Directions.
For each statement, answer yes or no as to whether it agrees with the text on online DP, and quote the deciding words exactly: (a) The technique is limited to a single problem and cannot be carried over to bandwidth allocation. (b) Wrong predictions cause no degradation. (c) Real workloads always satisfy the random order assumption.

BEGIN Document text

Highlights & Insights

  • Formally translates the empirical fact that "industrial query streams are predictable" into provable DP algorithmic acceleration—a clean application of learning-augmented algorithms in privacy.
  • Combines stopping-time estimators with the random order assumption to circumvent the core online DP challenge of "unknown total \(B\)"; this technique can transfer to other online budget allocation problems (e.g., bandwidth allocation, privacy in ad auctions).
  • The dual guarantee of consistency and robustness is elegant: achieves offline optimality when predictions are accurate, and does not degrade when predictions are wrong. This "graceful improvement, no loss otherwise" property is key for ML4Sys deployment.

Limitations & Future Work

  • The random order assumption does not always hold in real workloads—periodic cron jobs can cause strong non-uniform arrivals, potentially breaking the unbiasedness of \(\widehat{B}\).

END Document text
BEGIN Records shown

exchange reaction SiCl₄(g) + AlI₃(g) → SiCl₃I(g) + AlClI₂(g) | CCSD(T)//ωB97X-D3(BJ) (remark: not checked against measurements) | reaction enthalpy at 298 K: 10.2 kJ/mol
gas-phase reaction TiCp(NMe2)3 + NH3 → Ti(NH2)(NMe2)3 + CpH | ωB97M(2)//PBE0-D3(BJ) (remark: not checked against measurements) | reaction enthalpy at 298 K: 83.0 kJ/mol
gas-phase reaction WOF4 + SiH4 → W(O)HF3 + SiH3F | ωB97M(2)//PBE0-D3(BJ) (remark: not checked against measurements) | reaction enthalpy at 298 K: 11.0 kJ/mol
gas-phase reaction MoOCl4 + HF → MoOFCl3 + HCl | PBE0-D3(BJ) (remark: not checked against measurements) | reaction enthalpy at 298 K: -5.7 kJ/mol | reaction entropy at 298 K and 1 bar: 13 J/(mol K)
gas-phase reaction SiH2(NEt2)2 → SiH3(NEt2) + EtN=CHMe | CCSD(T)//PBE0-D3(BJ) (remark: not checked against measurements) | reaction enthalpy at 298 K: 140.9 kJ/mol
the gas-phase reaction BMe2(NiPr2) → BHMe2 + iPrN=CMe2 | ωB97M-V//PBE0-D3(BJ) (remark: not checked against measurements) | reaction enthalpy at 298 K: 189.1 kJ/mol | Gibbs energy of reaction at 298 K and 1 bar: 126 kJ/mol | Gibbs energy of reaction at 500 K and 1 bar: 84 kJ/mol | Gibbs energy of reaction at 700 K and 1 bar: 42 kJ/mol
homogeneous gas reaction AlH(CH₃)₂ + SiCl₂ → Al(SiHCl₂)(CH₃)₂ (bond insertion) | CCSD(T)//ωB97X-D3(BJ) | reaction enthalpy at 298 K: -144.0 kJ/mol
the gas-phase ligand exchange WF6 + BCl3 → WClF5 + BCl2F | CCSD(T)//ωB97X-D3(BJ) (remark: not checked against measurements) | reaction enthalpy at 298 K: -22.7 kJ/mol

Calculated properties

- BaRuO4 in I41/amd: r2SCAN formation enthalpy -1.8 eV per atom
- CoMnCsCl6 in No. 149: MACE-MPA-0 (machine-learned potential) formation enthalpy -1.2 eV per atom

Simulation summary

compound & symmetry & method & result \\
\hline
Fr$_2$ZnSe$_2$ & Ibam, No. 72 & r²SCAN+rVV10 & V$_{zz}$(Fr) -11.1 ×10²¹ V/m²; Fr-site field-gradient asymmetry parameter 0.53; V$_{zz}$(Zn) -1.56 ×10²¹ V/m²; Zn-site field-gradient asymmetry parameter 0.45; Zn quadrupolar coupling constant C$_Q$ (absolute value) 4.61 MHz; max. NQR freq. (Zn) 1.33 MHz \\
Tl$_2$AgBrCl$_3$ & Amm2, No. 38 & r²SCAN+rVV10 & V$_{zz}$(Tl) 2.04 ×10²¹ V/m²; Tl-site field-gradient asymmetry parameter 0.89; V$_{zz}$(Ag) 6.28 ×10²¹ V/m²; Ag-site field-gradient asymmetry parameter 0.14; V$_{zz}$(Br) 31.9 ×10²¹ V/m²; Br-site field-gradient asymmetry parameter 0.01 \\
BaSn$_2$Sb$_2$ & I4/mmm, No. 139 & r²SCAN+rVV10 & V$_{zz}$(Ba) -7.66 ×10²¹ V/m²; Ba-site field-gradient asymmetry parameter 0.00; Ba quadrupolar coupling constant C$_Q$ (absolute value) 43.7 MHz; max. NQR freq. (Ba) 21.9 MHz; V$_{zz}$(Sn) -11.5 ×10²¹ V/m²; Sn-site field-gradient asymmetry parameter 0.00 \\
TiCu2P & I41/amd & DFT-r2SCAN & V$_{zz}$(Ti) -1.99 ×10²¹ V/m²; Ti-site field-gradient asymmetry parameter 0.05; Ti quadrupolar coupling constant C$_Q$ (absolute value) 11.9 MHz; max. NQR freq. (Ti) 2.55 MHz; V$_{zz}$(P) 2.01 ×10²¹ V/m²; P-site field-gradient asymmetry parameter 0.03 \\
Sr3Pd2Sb3 & Cmcm & r²SCAN+rVV10 & V$_{zz}$(Pd) 4.45 ×10²¹ V/m²; Pd-site field-gradient asymmetry parameter 0.62; Pd quadrupolar coupling constant C$_Q$ (absolute value) 71.0 MHz; max. NQR freq. (Pd) 20.0 MHz \\
La$_{12}$Co$_6$Ag & Im$\bar{3}$, No. 204 & DFT-r2SCAN & V$_{zz}$(La) -9.06 ×10²¹ V/m²; La-site field-gradient asymmetry parameter 0.31; La quadrupolar coupling constant C$_Q$ (absolute value) 45.1 MHz; max. NQR freq. (La) 9.58 MHz; V$_{zz}$(Co) -3.55 ×10²¹ V/m²; Co-site field-gradient asymmetry parameter 0.17 \\
YbCu4Al8 & I4/mmm & DFT-r2SCAN & V$_{zz}$(Cu) -2.25 ×10²¹ V/m²; Cu-site field-gradient asymmetry parameter 0.70; Cu quadrupolar coupling constant C$_Q$ (absolute value) 12.0 MHz; max. NQR freq. (Cu) 6.46 MHz \\
BiCoO3 & Pnma & r²SCAN+U & V$_{zz}$(Bi) -19.6 ×10²¹ V/m²; Bi-site field-gradient asymmetry parameter 0.72; Bi quadrupolar coupling constant C$_Q$ (absolute value) 200 MHz; max. NQR freq. (Bi) 31.8 MHz; V$_{zz}$(Co) 12.9 ×10²¹ V/m²; Co-site field-gradient asymmetry parameter 0.22 \\
YCoNi & P$\bar{6}$m2, No. 187 & DFT-r2SCAN & V$_{zz}$(Y) -5.03 ×10²¹ V/m²; Y-site field-gradient asymmetry parameter 0.30; V$_{zz}$(Co) 0.72 ×10²¹ V/m²; Co-site field-gradient asymmetry parameter 0.12; Co quadrupolar coupling constant C$_Q$ (absolute value) 7.30 MHz; max. NQR freq. (Co) 1.56 MHz \\
La$_3$RuSn & P$\bar{1}$, No. 2 & DFT-r2SCAN & V$_{zz}$(Ru) -13.4 ×10²¹ V/m²; Ru-site field-gradient asymmetry parameter 0.83; Ru quadrupolar coupling constant C$_Q$ (absolute value) 149 MHz; max. NQR freq. (Ru) 40.6 MHz; V$_{zz}$(Sn) 5.86 ×10²¹ V/m²; Sn-site field-gradient asymmetry parameter 0.39 \\
pentacopper silicide & Cmmm, No. 65 & DFT-r2SCAN & V$_{zz}$(Si) -0.25 ×10²¹ V/m²; Si-site field-gradient asymmetry parameter 0.44 \\
Th5AsS4 & Immm & DFT-r2SCAN & V$_{zz}$(As) -2.04 ×10²¹ V/m²; As-site field-gradient asymmetry parameter 0.35; As quadrupolar coupling constant C$_Q$ (absolute value) 15.3 MHz; max. NQR freq. (As) 7.82 MHz \\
Computed values

Calculations on FrMg₄Sb₃ [P4/mmm, tetragonal] with r2SCAN+rVV10 shifted to the HSE06 gap yield a n_∞ of 2.88, a high-frequency relative permittivity of 8.27, a n(589 nm) of 3.35, an optical birefringence (λ → ∞) of 0.007, an optical anisotropy Δn (589 nm) of 0.012 and an absorption threshold for vertical transitions at α = 1 μm⁻¹ of 2.37 eV.

With r2SCAN+rVV10 shifted to the HSE06 gap, we obtain for KDyS₂ [R3̄m, rhombohedral] a n_∞ of 2.15, a high-frequency relative permittivity of 4.63, a n(589 nm) of 2.25, an optical birefringence (λ → ∞) of 0.101, an optical anisotropy Δn (589 nm) of 0.127 and an Abbe number of 16.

DFT results

| Compound | Symmetry | Case | Functional | Volume [Å³ per atom] |
|---|---|---|---|---|
| Ta2Nb2CN | P3m1 | +1% (0001) biaxial strain | HSE06 | 13.8 |
| Pb6CdSe7 | I4/mmm | -0.5% biaxial strain in the (110) plane | HSE06 | 28.4 |
| InAl2N3 | I-4m2 | - | PET-MAD-S 1.6 (machine-learned potential) | 12.0 |
| C4SiGe3 | R3m | - | MACE-MPA-0 (machine-learned potential) | 13.4 |
| TiVGe | P4/nmm | - | HSE12s+SOC | 14.7 |
| Cd2SSe | R3m | - | PBEsol | 26.4 |
| La3Tl3Se2STe3 | Cm | - | r2SCAN | 34.8 |
| Rb2SCl6 | Fm-3m | +1% uniaxial strain along [111] | r2SCAN | 27.5 |
| Sr2MgSb2 | Cmc21 | -0.8% uniaxial strain along [001] | r2SCAN | 34.2 |
| NbVW2 | Cmmm | - | PBEsol | 15.4 |
| MoTi3C4 | I4/mmm | - | r2SCAN | 10.1 |
| Pt3S8 | R-3 | - | PBEsol | 17.7 |
| Ga4Al3NP6 | R3m | - | PET-MAD-S 1.6 (machine-learned potential) | 18.9 |
| MgAgPdAu | Pmmm | - | r2SCAN | 16.4 |
| Sr2Bi2Se7 | Imma | - | r2SCAN | 30.8 |
| MgAg2SiS4 | I-42m | at p = 1 GPa | r2SCAN | 21.4 |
Calculated properties

SrPdGe3 in I4mm, r2SCAN structure by r²SCAN + Boltzmann transport with a constant relaxation time (remark: this method missed its lab check on Hall coefficients for a constant mean free path; a component's sign depends on the scattering that is assumed) => ordinary weak-field Hall coefficient at 295 K (negative if electron-like) (field along a) 2.00 ×10⁻¹⁰ m³/C, ordinary weak-field Hall coefficient at 295 K (negative if electron-like) (field along c) 3.55 ×10⁻¹⁰ m³/C, ordinary weak-field Hall coefficient at 295 K (negative if electron-like) (averaged over directions) 2.52 ×10⁻¹⁰ m³/C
Calculated properties

Within PBE+U, K2MnP2O7 [P-421m, No. 113] is found to have a net spin moment of 0.00 μB per atom.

r2SCAN+U predicts that Sr3Ga2P4 in C2/c has a shear modulus of 32 GPa and a Young's modulus of 79 GPa.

First-principles data

Formula; Space group; Case; Theory; Remark; Highest phonon wavenumber at q = 0 (without LO–TO splitting) [cm^-1]; experimental value
cotunnite HfO2; Pnma; +2% biaxial strain in the (010) plane; GGA-PBE; without LO-TO splitting; 659; unstrained HfO2 (monoclinic, P21/c): highest zone-centre phonon 774 cm⁻¹ (highest Raman-active mode, Raman spectroscopy)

Simulation summary

According to r²SCAN+U, K2BeVF6 (Fm-3m) has a density of 3.57 g/cc and an energy above the convex hull of competing phases of 109 meV per atom. According to r²SCAN, Ba2PbCl6 (Fmm2) has a mean atomic volume of 31.5 Å³ per atom. According to HSE06, Ge4Ir6As4S9 (Cmc21) has a calculated band-gap energy of 2.18 eV. According to r²SCAN+rVV10 with independent particles and r²SCAN+rVV10's gap, RaGe2Br6 (Cmmm) has a high-frequency dielectric constant ε∞ in the independent-particle approximation of 7.62 and a polarization anisotropy of the absorption onset of 0.19 eV. At the vdW-DF-cx level, GaSi6SCl (P3m1) shows a formation energy per atom of -0.30 eV per atom. At the r²SCAN level, Li6Tl2Si (Cmmm) shows a formation energy per atom of -0.19 eV per atom. At the GGA-PBEsol level, Li3Sn (Fm-3m) shows a formation energy per atom of -0.41 eV per atom. At the HSE06 level, ilmenite NaNbO3 shows a calculated band-gap energy of 5.66 eV. As measured, NaNbO3 (Pbcm) has a band gap of 3.28 eV (approximate).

Calculated properties

formula	case	method	result
gaseous BMe2	name: dimethylboron	ωB97M-V//ωB97X-D3(BJ)	B 2p weight in the hole orbital created by vertical ionization 57 %; B 2s weight in the hole orbital created by vertical ionization 15 %; H 1s weight in the hole orbital created by vertical ionization 14 %; C 2p weight in the hole orbital created by vertical ionization 4 %; fraction of the vertically ionized orbital outside the occupied free-atom shells 8 %; hole-orbital RMS radius (vertical ionisation) 1.6 Å
gaseous BHMe	name: hydrido(methyl)boron	ωB97M-V//ωB97X-D3(BJ)	B 2p weight in the hole orbital created by vertical ionization 65 %; B 2s weight in the hole orbital created by vertical ionization 14 %; H 1s weight in the hole orbital created by vertical ionization 10 %; fraction of the vertically ionized orbital outside the occupied free-atom shells 7 %; hole-orbital RMS radius (vertical ionisation) 1.4 Å
gaseous BH(OH)	name: hydrido(hydroxo)boron	ωB97M-V//ωB97X-D3(BJ)	B 2p weight in the hole orbital created by vertical ionization 52 %; B 2s weight in the hole orbital created by vertical ionization 23 %; O 2p weight in the hole orbital created by vertical ionization 10 %; H 1s weight in the hole orbital created by vertical ionization 6 %; fraction of the vertically ionized orbital outside the occupied free-atom shells 9 %; hole-orbital RMS radius (vertical ionisation) 1.4 Å
gaseous BH(NEt2)	name: (diethylamido)hydridoboron	ωB97M-V//ωB97X-D3(BJ)	B 2p weight in the hole orbital created by vertical ionization 65 %; B 2s weight in the hole orbital created by vertical ionization 17 %; H 1s weight in the hole orbital created by vertical ionization 5 %; fraction of the vertically ionized orbital outside the occupied free-atom shells 6 %; hole-orbital RMS radius (vertical ionisation) 1.5 Å
gaseous BEtCl	name: chloro(ethyl)boron	ωB97M-V//ωB97X-D3(BJ)	B 2p weight in the hole orbital created by vertical ionization 49 %; B 2s weight in the hole orbital created by vertical ionization 19 %; Cl 3p weight in the hole orbital created by vertical ionization 14 %; C 2p weight in the hole orbital created by vertical ionization 7 %; fraction of the vertically ionized orbital outside the occupied free-atom shells 8 %; hole-orbital RMS radius (vertical ionisation) 1.6 Å
gaseous BH2(SiMe3)	name: (trimethylsilyl)borane	ωB97M-V//ωB97X-D3(BJ)	B 2p weight in the hole orbital created by vertical ionization 34 %; Si 3p weight in the hole orbital created by vertical ionization 24 %; C 2p weight in the hole orbital created by vertical ionization 18 %; H 1s weight in the hole orbital created by vertical ionization 14 %; fraction of the vertically ionized orbital outside the occupied free-atom shells 5 %; hole-orbital RMS radius (vertical ionisation) 1.9 Å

END Records shown

Written response.
(a) No: "this technique can transfer to other online budget allocation problems (e.g., bandwidth allocation, privacy in ad auctions)"
(b) Yes: "does not degrade when predictions are wrong"
(c) No: "The random order assumption does not always hold in real workloads"